* [AIM OF THE EXERCISE]:
Each entry is to be output precisely as it appears.

(Dataset entries)
Task: estimate the DFT-LDA result for cubic TiNbRu₂ (space group Fm3̄m).
Answer: computed band gap E_g 0.00 eV

Q: What does r2SCAN+SOC give for In5GaN2Bi4 (space group C2)?
A: The ΔH_f is 0.11 eV atom⁻¹.

Q: What does HISS give for trigonal CsMgSbBr₆ (space group P312) (pressure: 3 GPa) (remark: without LO-TO splitting)?
A: The ω_max(Γ) is 273 cm-1.

Q: What does r2SCAN meta-GGA give for PbNb2O6 (space group C2/m) (-1.5% biaxial strain in the (001) plane)?
A: The average volume per atom is 14.6 A^3/atom.
In experiments on unstrained PbNb2O6 (R3m), the volume is 13.62 Å³/atom (diffraction).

* [ANSWER BOX]:
Task: estimate the DFT-LDA result for cubic TiNbRu₂ (space group Fm3̄m).
Answer: computed band gap E_g 0.00 eV

Q: What does r2SCAN+SOC give for In5GaN2Bi4 (space group C2)?
A: The ΔH_f is 0.11 eV atom⁻¹.

Q: What does HISS give for trigonal CsMgSbBr₆ (space group P312) (pressure: 3 GPa) (remark: without LO-TO splitting)?
A: The ω_max(Γ) is 273 cm-1.

Q: What does r2SCAN meta-GGA give for PbNb2O6 (space group C2/m) (-1.5% biaxial strain in the (001) plane)?
A: The average volume per atom is 14.6 A^3/atom.
In experiments on unstrained PbNb2O6 (R3m), the volume is 13.62 Å³/atom (diffraction).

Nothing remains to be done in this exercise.